Maximize count of occurrences of S2 in S1 as a subsequence by concatenating N1 and N2 times respectively
Given two strings S1, S2 of length N and M respectively, and two positive integers N1 and N2, the task is to find the maximum count of non-overlapping subsequences of S1 which are equal to S2 by concatenating the string s1, n1 times and the string s2, n2 times.
Input: S1 = “acb”, S2 = “ab”, N1 = 4, N2 = 2
Concatenating the string S1, N1 ( = 4) times modifies S1 to “acbacbacbacb”.
Concatenating the string S2, N2 ( = 2) times modifies S2 to “abab”.
Since the string S2 occurs twice as a non-overlapping subsequence in S1, the required output is 2.

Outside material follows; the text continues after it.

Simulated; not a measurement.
{"material": "amorphous SiO₂/largely crystalline HfO₂ with an oxide layer of 50% B and 50% Ra", "family": "dipole layers between amorphous silica and largely crystalline hafnia", "design": {"dopant": "Ra", "codopant": "B", "share": 50}, "added_cations_1e14_per_cm2": {"B": 3.63, "Ra": 3.63}, "method": "Learned potentials made this structure. NEP89 quenched the two films, and PET-MAD relaxed them, and then, with every mass set to 25 u, melted the middle of the stack at 5000 K, held it at 3200 K for 4.5 ps, cooled it to 1400 K in 9 ps and then to 100 K, and relaxed it. r²SCAN at 500 eV (PAW, Γ point, dipole correction) then relaxed it for up to 12 steps, towards 0.12 eV/Å. Atoms tagged 0 stayed where the potentials put them, and those tagged 2 moved as one body. The undoped stacks' and crystalline oxides' values were calculated beforehand in the DFT code, with the same PAW files. A threshold shift is the vacuum step of a blank, which is the same stack with a layer of HfO₂, less this stack's.", "check_against_measurements": "This method missed its check: for six elements, differences between mean shifts were 0.32 V off, where 0.25 was allowed and predicting no change gives 0.44. That supports a large change's direction, and not its size. The other quantities are unchecked. No measured shift was compared for B. No measured shift was compared for Ra.", "limits": "There is no silicon channel, gate metal or fixed charge, and the layer was put at the interface by hand. The potentials have no explicit long-range electrostatics. PET-MAD's energies favour large dipoles more than r²SCAN's do, so it probably exaggerates differences between layers. The slab's free faces can set its gap. The melt's height is fixed by an assumed volume for each oxide, which the added thickness mostly repeats.", "note": "This is one small glass. Its step scatters from glass to glass by 0.6 to 1.2 V, depending on the layer, so only the mean of many is a prediction. A state's shares are as the DFT code divides it among the atoms, and another division would give other shares.", "zero_of_the_shifts": "The blank only adds HfO₂ to HfO₂, which should shift nothing, yet its vacuum step lies 0.26 ± 0.05 V from that of the stack with no layer, for an unknown cause. So the zero of these shifts is unsure by about that much, and those from the blank were mostly more negative than the measured ones.", "threshold_shift_of_all_cells_V": {"mean": -0.933, "standard_error": 0.08, "cells": 128, "mean_from_the_stack_with_no_layer": -0.669}, "r2SCAN": {"vacuum_step_hafnia_less_silica_eV": -0.781, "slab_gap_eV": 4.186, "highest_filled_state_shares": {"O": 0.92, "Si": 0.01, "Hf": 0.02, "B": 0.03, "Ra": 0.02}, "lowest_empty_state_shares": {"O": 0.56, "Si": 0.05, "Hf": 0.18, "B": 0.08, "Ra": 0.14}, "threshold_shift_V": -0.879, "largest_force_left_eV_per_angstrom": 0.435, "dopants": {"B": {"effective_coordination_number": 2.68, "oxygen_bond_angstrom": 1.346, "share_of_its_oxygens_on_Si": 0.18, "share_of_its_oxygens_on_Hf": 0.64}, "Ra": {"effective_coordination_number": 6.2, "oxygen_bond_angstrom": 2.804, "share_of_its_oxygens_on_Si": 0.28, "share_of_its_oxygens_on_Hf": 0.68}}, "Si_O_Si_bridges": 46, "oxygens_on_one_Si": 4, "O_O_bonds": 0}, "structure_from_the_learned_potentials": {"cell_angstrom": [10.5, 10.5, 29.0], "elements": "O O O O O O Si O O O O Si O Si O O O O O O Si Si O O O Si O O Si Si O O Si O O O Si Si O O O Si O Si O Si O O O O O Si Si Si O O Si Si O Si O Si O Si O O O Si O O O Si O Hf Hf O O Hf O Hf Hf O O Hf O O Hf O O O O O Hf Hf Hf O O O O O O Hf O Hf O O O Hf O Hf O Hf Hf Hf O O Hf O O O O O O Hf O O O O O O O O Hf O O O Hf Hf O O Hf Hf O O B Ra Ra Ra O O O B B O O O O O O Ra B O", "tags": "011100101001001010101011100101000010110010110100011001110010010011011101122211221122222221111111222122221222111221111121211112221121122121222111111111111111111111", "positions_angstrom": [[5.513, 0.102, 5.387], [9.784, 0.512, 9.628], [10.281, 6.304, 12.092], [6.102, 6.836, 10.239], [1.048, 9.253, 6.151], [4.401, 6.578, 8.276], [4.293, 3.711, 9.479], [0.268, 1.223, 5.346], [6.218, 1.69, 12.359], [9.171, 1.807, 7.332], [7.974, 6.078, 5.218], [5.603, 3.126, 11.887], [6.774, 4.021, 6.196], [9.333, 6.546, 7.96], [8.369, 0.633, 11.767], [2.059, 8.61, 8.464], [9.697, 8.845, 11.206], [5.366, 3.629, 8.278], [9.526, 6.756, 9.574], [2.837, 3.448, 8.838], [5.106, 7.658, 9.241], [8.251, 4.642, 5.997], [3.906, 4.916, 10.564], [9.236, 4.752, 20.208], [4.381, 3.666, 12.864], [6.03, 10.327, 8.401], [4.247, 4.987, 6.233], [6.401, 0.183, 9.976], [10.263, 1.562, 8.485], [2.415, 8.705, 10.015], [8.074, 7.434, 7.405], [4.642, 2.486, 5.979], [9.298, 1.867, 5.712], [9.106, 3.44, 5.275], [0.28, 0.685, 12.166], [2.879, 0.58, 5.886], [6.756, 0.322, 11.577], [0.651, 4.903, 12.099], [4.71, 0.629, 7.861], [7.489, 8.835, 5.291], [1.372, 7.675, 16.8], [4.408, 0.924, 6.271], [1.438, 7.607, 10.699], [1.962, 0.826, 11.773], [7.22, 0.104, 7.348], [3.682, 5.02, 12.191], [5.75, 8.758, 8.164], [9.016, 5.047, 7.386], [2.831, 7.26, 6.33], [1.983, 2.247, 10.975], [2.087, 10.153, 10.642], [1.318, 0.357, 6.267], [1.547, 7.996, 7.057], [1.56, 3.316, 9.844], [2.179, 5.188, 12.772], [1.094, 4.679, 10.562], [7.268, 7.373, 5.972], [4.265, 6.544, 6.654], [6.438, 9.445, 12.329], [5.257, 3.793, 6.665], [1.049, 0.831, 7.804], [6.152, 6.177, 11.734], [5.643, 7.14, 6.011], [7.098, 10.354, 5.736], [4.95, 2.641, 10.492], [3.992, 8.376, 10.192], [0.276, 7.023, 7.34], [9.703, 10.456, 11.125], [4.695, 6.244, 12.548], [0.198, 2.958, 9.088], [8.124, 0.929, 5.074], [10.337, 7.373, 10.849], [0.68, 1.835, 14.972], [0.501, 1.953, 23.495], [0.502, 7.208, 23.493], [5.754, 3.106, 23.917], [10.419, 3.773, 12.941], [5.804, 3.5, 18.614], [9.256, 8.357, 23.918], [9.253, 9.792, 22.39], [0.639, 0.723, 19.793], [2.322, 9.981, 20.217], [2.247, 8.355, 23.92], [7.501, 7.209, 23.498], [7.501, 0.703, 21.909], [4.001, 0.703, 21.907], [2.252, 4.542, 22.397], [5.752, 8.357, 23.926], [9.252, 5.915, 23.867], [5.735, 4.794, 20.174], [4.059, 2.356, 18.209], [2.963, 7.013, 15.117], [5.702, 8.771, 18.668], [2.396, 8.913, 18.269], [7.41, 0.783, 19.772], [6.616, 8.492, 14.549], [7.505, 3.43, 22.102], [4.002, 5.954, 21.912], [0.505, 5.946, 21.914], [5.756, 2.077, 20.051], [0.503, 3.42, 22.104], [4.001, 7.205, 23.498], [5.749, 0.665, 23.864], [2.251, 9.79, 22.388], [7.866, 3.033, 14.423], [0.502, 8.67, 22.095], [2.254, 5.913, 23.868], [5.753, 4.546, 22.392], [4.132, 7.554, 18.102], [4.044, 0.952, 19.802], [0.834, 10.208, 18.077], [5.751, 9.794, 22.394], [9.256, 4.544, 22.396], [7.508, 6.302, 19.632], [2.095, 7.327, 19.602], [5.738, 7.329, 20.115], [2.289, 3.491, 18.666], [5.744, 10.037, 20.312], [2.25, 3.102, 23.925], [6.51, 4.53, 11.708], [4.002, 3.428, 22.107], [9.3, 7.278, 19.558], [2.271, 4.823, 20.254], [3.97, 6.203, 19.724], [0.19, 2.491, 18.998], [9.251, 0.663, 23.862], [4.003, 8.677, 22.109], [0.501, 0.696, 21.91], [9.862, 3.132, 16.455], [9.254, 10.469, 20.17], [7.501, 5.956, 21.914], [2.343, 2.026, 20.043], [9.559, 1.823, 13.778], [9.252, 3.105, 23.922], [5.75, 5.915, 23.866], [1.764, 2.964, 16.702], [7.502, 1.959, 23.491], [0.424, 6.201, 19.831], [7.501, 8.677, 22.107], [2.25, 0.66, 23.86], [4.001, 1.955, 23.493], [9.266, 3.74, 18.378], [4.087, 10.124, 18.279], [0.547, 5.013, 18.191], [7.048, 3.094, 15.381], [5.478, 6.502, 15.734], [9.053, 9.342, 16.71], [3.639, 1.078, 15.397], [8.87, 0.346, 14.608], [7.058, 7.503, 17.91], [7.778, 2.393, 18.616], [6.727, 8.399, 13.241], [2.441, 7.976, 15.908], [6.16, 3.22, 16.27], [2.952, 9.22, 16.144], [7.085, 7.127, 12.65], [2.885, 0.739, 13.012], [3.988, 4.819, 18.235], [7.466, 4.875, 18.157], [0.989, 5.428, 15.454], [0.574, 2.579, 16.113], [7.057, 10.238, 18.119]]}, "structure_after_r2SCAN": {"cell_angstrom": [10.5, 10.5, 29.0], "elements": "O O O O O O Si O O O O Si O Si O O O O O O Si Si O O O Si O O Si Si O O Si O O O Si Si O O O Si O Si O Si O O O O O Si Si Si O O Si Si O Si O Si O Si O O O Si O O O Si O Hf Hf O O Hf O Hf Hf O O Hf O O Hf O O O O O Hf Hf Hf O O O O O O Hf O Hf O O O Hf O Hf O Hf Hf Hf O O Hf O O O O O O Hf O O O O O O O O Hf O O O Hf Hf O O Hf Hf O O B Ra Ra Ra O O O B B O O O O O O Ra B O", "tags": "011100101001001010101011100101000010110010110100011001110010010011011101122211221122222221111111222122221222111221111121211112221121122121222111111111111111111111", "positions_angstrom": [[5.513, 0.102, 5.387], [9.806, 0.547, 9.649], [10.334, 6.359, 12.063], [6.126, 6.826, 10.185], [1.048, 9.253, 6.151], [4.401, 6.578, 8.276], [4.291, 3.695, 9.473], [0.268, 1.223, 5.346], [6.218, 1.665, 12.34], [9.171, 1.807, 7.332], [7.974, 6.078, 5.218], [5.629, 3.095, 11.839], [6.774, 4.021, 6.196], [9.333, 6.546, 7.96], [8.366, 0.63, 11.73], [2.059, 8.61, 8.464], [9.723, 8.896, 11.222], [5.366, 3.629, 8.278], [9.532, 6.801, 9.566], [2.837, 3.448, 8.838], [5.105, 7.663, 9.236], [8.251, 4.642, 5.997], [3.946, 4.923, 10.529], [9.514, 5.119, 19.758], [4.427, 3.67, 12.826], [6.03, 10.327, 8.401], [4.247, 4.987, 6.233], [6.39, 0.186, 9.96], [10.263, 1.562, 8.485], [2.432, 8.749, 10.006], [8.074, 7.434, 7.405], [4.642, 2.486, 5.979], [9.298, 1.867, 5.712], [9.106, 3.44, 5.275], [0.343, 0.725, 12.179], [2.879, 0.58, 5.886], [6.79, 0.3, 11.56], [0.734, 4.976, 11.976], [4.71, 0.629, 7.861], [7.489, 8.835, 5.291], [1.486, 8.15, 16.43], [4.408, 0.924, 6.271], [1.454, 7.661, 10.697], [1.988, 0.86, 11.716], [7.22, 0.104, 7.348], [3.748, 5.034, 12.154], [5.75, 8.758, 8.164], [9.016, 5.047, 7.386], [2.831, 7.26, 6.33], [1.953, 2.317, 10.967], [2.084, 10.22, 10.538], [1.318, 0.357, 6.267], [1.547, 7.996, 7.057], [1.544, 3.347, 9.809], [2.238, 5.235, 12.677], [1.122, 4.772, 10.431], [7.268, 7.373, 5.972], [4.265, 6.544, 6.654], [6.515, 9.375, 12.253], [5.257, 3.793, 6.665], [1.049, 0.831, 7.804], [6.222, 6.143, 11.664], [5.643, 7.14, 6.011], [7.098, 10.354, 5.736], [4.936, 2.608, 10.467], [4.003, 8.391, 10.187], [0.276, 7.023, 7.34], [9.738, 10.524, 11.173], [4.789, 6.234, 12.51], [0.194, 2.982, 9.039], [8.124, 0.929, 5.074], [10.353, 7.443, 10.832], [1.132, 1.904, 14.852], [0.779, 2.393, 23.053], [0.78, 7.648, 23.052], [6.032, 3.546, 23.475], [10.493, 3.846, 12.783], [6.078, 3.913, 18.194], [9.533, 8.797, 23.476], [9.53, 10.233, 21.948], [0.914, 1.146, 19.334], [2.606, 10.417, 19.789], [2.524, 8.795, 23.478], [7.779, 7.649, 23.057], [7.779, 1.143, 21.467], [4.279, 1.143, 21.465], [2.53, 4.982, 21.955], [6.03, 8.797, 23.484], [9.53, 6.355, 23.425], [6.045, 5.231, 19.739], [4.316, 2.785, 17.801], [2.935, 7.24, 14.736], [5.957, 9.188, 18.277], [2.643, 9.317, 17.823], [7.692, 1.191, 19.311], [7.263, 8.498, 14.406], [7.783, 3.87, 21.66], [4.28, 6.395, 21.47], [0.783, 6.386, 21.472], [6.034, 2.488, 19.608], [0.781, 3.86, 21.663], [4.279, 7.646, 23.056], [6.027, 1.105, 23.422], [2.528, 10.23, 21.946], [7.969, 3.39, 14.2], [0.779, 9.11, 21.653], [2.532, 6.353, 23.426], [6.031, 4.986, 21.951], [4.385, 7.961, 17.747], [4.3, 1.374, 19.358], [1.132, 10.646, 17.65], [6.029, 10.234, 21.952], [9.533, 4.984, 21.954], [7.748, 6.708, 19.189], [2.333, 7.752, 19.185], [6.002, 7.766, 19.747], [2.583, 3.93, 18.205], [6.005, 10.474, 19.886], [2.528, 3.542, 23.483], [6.544, 4.492, 11.612], [4.28, 3.868, 21.666], [9.552, 7.674, 19.113], [2.526, 5.25, 19.799], [4.227, 6.64, 19.317], [0.481, 2.886, 18.448], [9.528, 1.103, 23.42], [4.28, 9.117, 21.667], [0.779, 1.136, 21.468], [10.188, 3.428, 15.831], [9.535, 10.897, 19.74], [7.778, 6.396, 21.472], [2.596, 2.464, 19.589], [9.786, 2.2, 14.015], [9.53, 3.545, 23.48], [6.028, 6.355, 23.424], [2.104, 3.596, 16.21], [7.78, 2.399, 23.049], [0.678, 6.614, 19.383], [7.779, 9.117, 21.666], [2.528, 1.1, 23.419], [4.278, 2.395, 23.051], [9.547, 4.149, 17.934], [4.352, 10.55, 17.829], [0.729, 5.449, 17.724], [7.105, 3.517, 15.096], [5.466, 6.775, 15.485], [9.283, 9.418, 16.402], [3.902, 1.402, 15.118], [8.924, 0.705, 14.624], [7.266, 7.858, 17.538], [8.057, 2.798, 18.154], [7.038, 8.373, 13.117], [2.586, 8.269, 15.523], [6.169, 3.722, 15.918], [3.297, 9.414, 15.75], [7.214, 7.059, 12.533], [3.046, 0.726, 12.831], [4.297, 5.25, 17.837], [7.763, 5.272, 17.681], [0.706, 6.028, 15.063], [1.016, 2.949, 15.718], [7.331, 10.605, 17.72]]}, "run_times": ["melt and quench of 2 cells with the learned potential PET-MAD, 64 runs (162 atoms): 3,363 to 5,382 s each on 4 vCPUs (AMD EPYC).", "r²SCAN relaxation, 128 runs (162 atoms): 277 to 1,927 s each on 16 vCPUs (AMD EPYC, Intel Xeon).", "HSE06 single point, 4 runs (162 atoms): 402 to 919 s each on 16 vCPUs (AMD EPYC, Intel Xeon)."]}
0.3223, 0.1724, 0.9655], ["O", 0.8206, 0.1578, 0.6081], ["O", 0.0765, 0.1744, 0.7539], ["Y", 0.5933, 0.2581, 0.7615], ["O", 0.8423, 0.1679, 0.9644], ["Y", 0.5905, 0.53, 0.8656], ["Y", 0.7224, 0.5213, 0.6374], ["O", 0.3303, 0.6773, 0.6076], ["O", 0.509, 0.0101, 0.9657], ["O", 0.2581, 0.1858, 0.67], ["O", 0.6685, 0.3416, 0.6086], ["O", 0.783, 0.9071, 0.9125], ["Y", 0.6613, 0.1719, 0.6352], ["O", 0.3101, 0.8082, 0.8288], ["O", 0.6532, 0.4917, 0.7673], ["O", 0.992, 0.5002, 0.9653], ["O", 0.2446, 0.5628, 0.7774], ["O", 0.51, 0.5132, 0.6095], ["Y", 0.6824, 0.6942, 0.9358], ["O", 0.4759, 0.9706, 0.9058], ["O", 0.2774, 0.5912, 0.6615], ["O", 0.8233, 0.6142, 0.9098], ["Ho", 0.4222, 0.0227, 0.8124], ["Y", 0.8721, 0.3733, 0.6892], ["Ho", 0.2044, 0.8816, 0.8661], ["O", 0.1714, 0.8494, 0.9664], ["Ho", 0.8476, 0.1994, 0.8216], ["O", 0.1421, 0.9901, 0.7187], ["Y", 0.3465, 0.0138, 0.9372], ["Ho", 0.6698, 0.3845, 0.9248], ["O", 0.164, 0.8364, 0.6079], ["Y", 0.5554, 0.5658, 0.7976], ["Ho", 0.034, 0.1292, 0.7057]]}, "structure_after_r2scan": {"lattice_angstrom": [[9.228, 5.328, 0.0], [-9.228, 5.328, 0.0], [0.0, 0.0, 47.74]], "sites_fractional": [["Si", 0.9948, 0.4962, 0.5741], ["Si", 0.1639, 0.8308, 0.5733], ["Si", 0.9979, 0.0, 0.5736], ["Si", 0.1655, 0.3335, 0.5754], ["Si", 0.3312, 0.6675, 0.5733], ["Si", 0.3299, 0.1655, 0.575], ["Si", 0.5002, 0.5012, 0.5742], ["Si", 0.6658, 0.8332, 0.5738], ["Si", 0.4971, 0.9982, 0.5754], ["Si", 0.666, 0.3339, 0.5734], ["Si", 0.8339, 0.6693, 0.5743], ["Si", 0.8317, 0.1638, 0.574], ["C", 0.1634, 0.6644, 0.5607], ["C", 0.3318, 1.0, 0.5617], ["C", 0.1655, 0.167, 0.5614], ["C", 0.3328, 0.5002, 0.5615], ["C", 0.4991, 0.8339, 0.5611], ["C", 0.4974, 0.3324, 0.5618], ["C", 0.6657, 0.6665, 0.5611], ["C", 0.8318, 0.9986, 0.5606], ["C", 0.6649, 0.1659, 0.5614], ["C", 0.8312, 0.5006, 0.5608], ["C", 0.9994, 0.8342, 0.5607], ["C", 0.9987, 0.3313, 0.5615], ["Si", 0.1659, 0.666, 0.5213], ["Si", 0.3332, 0.0002, 0.5217], ["Si", 0.1665, 0.1667, 0.5216], ["Si", 0.3332, 0.4999, 0.5216], ["Si", 0.5, 0.8337, 0.5215], ["Si", 0.4992, 0.333, 0.5216], ["Si", 0.6663, 0.6664, 0.5214], ["Si", 0.8331, 0.9997, 0.5212], ["Si", 0.6663, 0.1663, 0.5216], ["Si", 0.833, 0.5002, 0.5214], ["Si", 0.9997, 0.8334, 0.5213], ["Si", 0.9999, 0.3328, 0.5217], ["C", 0.1667, 0.5, 0.5082], ["C", 0.3333, 0.8333, 0.5082], ["C", 0.1667, 1.0, 0.5082], ["C", 0.3333, 0.3333, 0.5082], ["C", 0.5, 0.6667, 0.5082], ["C", 0.5, 0.1667, 0.5082], ["C", 0.6667, 0.5, 0.5082], ["C", 0.8333, 0.8333, 0.5082], ["C", 0.6667, 1.0, 0.5082], ["C", 0.8333, 0.3333, 0.5082], ["C", 0.0, 0.6667, 0.5082], ["C", 0.0, 0.1667, 0.5082], ["Si", 0.1667, 0.5, 0.4685], ["Si", 0.3333, 0.8333, 0.4685], ["Si", 0.1667, 1.0, 0.4685], ["Si", 0.3333, 0.3333, 0.4685], ["Si", 0.5, 0.6667, 0.4685], ["Si", 0.5, 0.1667, 0.4685], ["Si", 0.6667, 0.5, 0.4685], ["Si", 0.8333, 0.8333, 0.4685], ["Si", 0.6667, 1.0, 0.4685], ["Si", 0.8333, 0.3333, 0.4685], ["Si", 0.0, 0.6667, 0.4685], ["Si", 0.0, 0.1667, 0.4685], ["C", 0.1667, 0.6667, 0.4553], ["C", 0.3333, 0.0, 0.4553], ["C", 0.1667, 0.1667, 0.4553], ["C", 0.3333, 0.5, 0.4553], ["C", 0.5, 0.8333, 0.4553], ["C", 0.5, 0.3333, 0.4553], ["C",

Input: S1 = “abc”, S2 = “a”, N1 = 1, N2 = 1
Approach: The problem can be solved using the concept of checking if a string is a subsequence of another string or not.
Follow the steps below to solve the problem:
- Iterate over the characters of the string S2 and check if all the characters of S2 are present in the string S1 or not. If found to be false, then no such subsequence of S1 is possible which can be made equal to S2 by concatenating the string S1, N1 times and the string S2, N2 times.
- Iterate over the characters of the string S1, N1 times circularly. For every ith index, check if any subsequence of S1 exists up to ith index, which is equal to S2 or not. If found to be true, then increment the count.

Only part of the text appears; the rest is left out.